That’s right. From the start, Renault Sport created the Clio R.S.16 not as a crazy concept, but as a production-intent car. The 275hp hot hatch supermini really is likely to go on sale later this year.
A Megane R.S. engine in a Clio
Renault Sport MD Patrice Ratti said in one sense, the concept was simple. Renault’s most powerful engine is the 275hp 2.0-litre turbo from the Megane R.S. and fitting this to the Clio was “an attractive proposition”. We should say so. It took a month to investigate whether it was feasible: by November 2015, engineers confirmed it would indeed fit.
The entire engine, manual gearbox (rejoice!) and cooling system from the Megane R.S. 275 Trophy-R is thus fitted to the Clio R.S.16, complete with parts sourced from other Megane models plus the Kangoo and even the Espace. A genuine skunkworks project.
The exhaust is new too – Renault couldn’t change the routing or length, despite the Megane being a much bigger car. Enter experts from Akrapovic, who created a bespoke twin-exhaust silencer for it.
Renault has also fitted the lithium ion battery from the Megane R.S. 275 Trophy-R, which both saves space in the engine bay and a full 15kg over the front axle.
Racing suspension for the Clio R.S.16 – literally!
A short timeframe and the radical demands of stuffing such a big, powerful and torquey engine into a Clio created untold demands on the suspension engineers. Enter 35-year Renault Sport veteran Pascal Auffrere, who was given the project “because I’ve been here for such a long time”. He worked on rally cars until the 1990s before moving onto the first Clio Renault Sport model, the 172.
At the front, a new stub axle cut from a solid aluminium block is fitted to the PerfoHub independent steering axis suspension, but it’s even more exotic-sounding at the rear: the FIA-approved rear axle from the rallying Clio R3T is used, reinforced by joint-welded bulkheads.
This has 50% more roll stiffness: good enough to cope with the roughest of gravel rallies so “we are therefore certain it will provide Clio R.S.16 with good road-holding on public roads,” said Chapelain.
Renault’s also fitted the Megane R.S. 275 Trophy-R’s adjustable dampers, and the 350mm brakes as used in the optional Nürburgring pack offered on the car.
As for the wheels, they’re 19-inch rims with Michelin Pilot Sport SP2 tyres. The Clio, however, was originally only ever designed to take 18-inch wheels. So Renault cut away the wheelarches and fitted 60mm-wider composite wheelarch flares. Again, skunkworks!

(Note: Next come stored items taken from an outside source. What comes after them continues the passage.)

Task: estimate the ML-r2SCAN+rVV10 result for Ir(111) on In2O3(11−20) (corundum structure).
Answer: equilibrium interfacial distance d$_0$ 1.85 angstrom

Task: estimate the ML-r2SCAN+rVV10 result for Bi(0001) bonded to Mo$_2$N(001).
Answer: equilibrium interfacial distance d$_0$ 2.47 angstrom

Task: estimate the ML-r2SCAN+rVV10 result for RuAl(110) bonded to ZnO(10−10).
Answer: equilibrium interfacial distance d$_0$ 1.91 angstrom

Task: estimate the ML-r2SCAN+rVV10 result for V(110) on N-ended Ta2N(0001) (ε-Fe2N structure).
Answer: equilibrium interfacial distance d$_0$ 1.23 angstrom

Task: estimate the ML-r2SCAN+rVV10 result for Cu(001) bonded to C49-structured TiSi$_2$(001).
Answer: equilibrium interfacial distance d$_0$ 1.74 angstrom

Q: What does ML-r2SCAN+rVV10 give for CoAl(110) bonded to Ti$_5$Si$_3$(10−10)?
A: The equilibrium interfacial distance d$_0$ is 1.86 angstrom.

Q: What does ML-r2SCAN+rVV10 give for Ru(0001) bonded to LiGaO$_2$(010)?
A: The equilibrium interfacial distance d$_0$ is 1.94 angstrom.

Task: estimate the ML-r2SCAN+rVV10 result for Pd(001) bonded to LaInO$_3$(001).
Answer: equilibrium interfacial distance d$_0$ 1.75 angstrom

Task: estimate the ML-r2SCAN+rVV10 result for RuAl(110) on WO3(−101) (monoclinic tungsten trioxide structure).
Answer: equilibrium interfacial distance d$_0$ 1.36 angstrom

Q: What does ML-r2SCAN+rVV10 give for Pb(001) bonded to CaTiO$_3$(100)?
A: The equilibrium interfacial distance d$_0$ is 2.50 angstrom.

Task: estimate the ML-r2SCAN+rVV10 result for Zn(0001) bonded to RuO$_2$(100).
Answer: equilibrium interfacial distance d$_0$ 1.57 angstrom

Q: What does ML-r2SCAN+rVV10 give for Ag(111) on RhSi(001) (FeSi structure)?
A: The equilibrium interfacial distance d$_0$ is 2.19 angstrom.

Q: What does ML-r2SCAN+rVV10 give for Mo(110) on IrSi(010) (MnP structure)?
A: The equilibrium interfacial distance d$_0$ is 2.06 angstrom.

Q: What does ML-r2SCAN+rVV10 give for CuZn(110) bonded to Na$_2$O(111)?
A: The equilibrium interfacial distance d$_0$ is 2.92 angstrom.

Task: estimate the ML-r2SCAN+rVV10 result for CoAl(110) bonded to Li-terminated LiAlO$_2$(101).
Answer: equilibrium interfacial distance d$_0$ 1.86 angstrom

Task: estimate the ML-r2SCAN+rVV10 result for Ta(110) on Ta-ended TaN(0001) (ε-TaN structure).
Answer: equilibrium interfacial distance d$_0$ 2.20 angstrom

Q: What does ML-r2SCAN+rVV10 give for Au(111) bonded to LaInO$_3$(100)?
A: The equilibrium interfacial distance d$_0$ is 2.19 angstrom.

Q: What does ML-r2SCAN+rVV10 give for Fe(110) on VC(110) (rock salt structure)?
A: The equilibrium interfacial distance d$_0$ is 1.55 angstrom.

Q: What does ML-r2SCAN+rVV10 give for Al3Sc(111) on Al-ended Nb2AlC(0001) (211 MAX structure)?
A: The equilibrium interfacial distance d$_0$ is 2.40 angstrom.

Q: What does ML-r2SCAN+rVV10 give for Li(110) on BaF2(111) (fluorite structure)?
A: The equilibrium interfacial distance d$_0$ is 2.09 angstrom.

Q: What does ML-r2SCAN+rVV10 give for Ca(111) bonded to YF$_3$(001)?
A: The equilibrium interfacial distance d$_0$ is 1.71 angstrom.

Task: estimate the ML-r2SCAN+rVV10 result for Cr(110) bonded to TiO2-terminated BaTiO$_3$(001).
Answer: equilibrium interfacial distance d$_0$ 1.57 angstrom

Task: estimate the ML-r2SCAN+rVV10 result for Ag(111) bonded to Ta-terminated Ta$_2$AlC(0001).
Answer: equilibrium interfacial distance d$_0$ 2.43 angstrom

Q: What does ML-r2SCAN+rVV10 give for Ca(111) bonded to corundum-structured Al$_2$O$_3$(0001)?
A: The equilibrium interfacial distance d$_0$ is 1.72 angstrom.

Q: What does ML-r2SCAN+rVV10 give for Sb(0001) on Ga-ended Ti2GaC(0001) (211 MAX structure)?
A: The equilibrium interfacial distance d$_0$ is 2.44 angstrom.

Q: What does ML-r2SCAN+rVV10 give for Li(110) on Li2O(111) (antifluorite structure)?
A: The equilibrium interfacial distance d$_0$ is 2.33 angstrom.

Q: What does ML-r2SCAN+rVV10 give for Al(111) on CaWO4(112) (scheelite structure)?
A: The equilibrium interfacial distance d$_0$ is 1.61 angstrom.

Task: estimate the ML-r2SCAN+rVV10 result for TiN(001) on B-ended ScB2(11−21) (aluminium diboride structure).
Answer: equilibrium interfacial distance d$_0$ 1.87 angstrom

Q: What does ML-r2SCAN+rVV10 give for Ir(001) bonded to VSi$_2$(0001)?
A: The equilibrium interfacial distance d$_0$ is 1.87 angstrom.

Task: estimate the ML-r2SCAN+rVV10 result for Ba(110) on La2O3(0001) (A-type sesquioxide structure).
Answer: equilibrium interfacial distance d$_0$ 2.54 angstrom

Task: estimate the ML-r2SCAN+rVV10 result for Ir(111) bonded to MoN(10−11).
Answer: equilibrium interfacial distance d$_0$ 2.01 angstrom

Task: estimate the ML-r2SCAN+rVV10 result for AgMg(110) bonded to KTaO$_3$(110).
Answer: equilibrium interfacial distance d$_0$ 1.70 angstrom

The rear is as per the regular Clio 200 Turbo, save for the addition of a spoiler from the Clio Cup. This is functional, adding 40kg of downforce at 124mph. Up front, the front splitter has been redesigned, to better channel air into the Megane’s air-to-air exchanger.
Renault’s painted the Clio R.S16 in the same Liquid Yellow paint as the RS16 F1 racer, complete with gloss black detailing that mimics the Renault racing car. There are F1-style graphics too, with Renault Sport markings on the roof and a pixellated Renault diamond logo on the rear.
Following its debut at this weekend’s Monaco Grand Prix, Renault will bring the Clio R.S.16 to the Goodwood Festival of Speed on 23-26 June, where it will be keen to make the link to other mad-cap Renault creations from the past: the 5 Turbo, Clio V6, Renault Sport Spider, Megane R.S. R26.R and Megane R.S. 275 Trophy-R.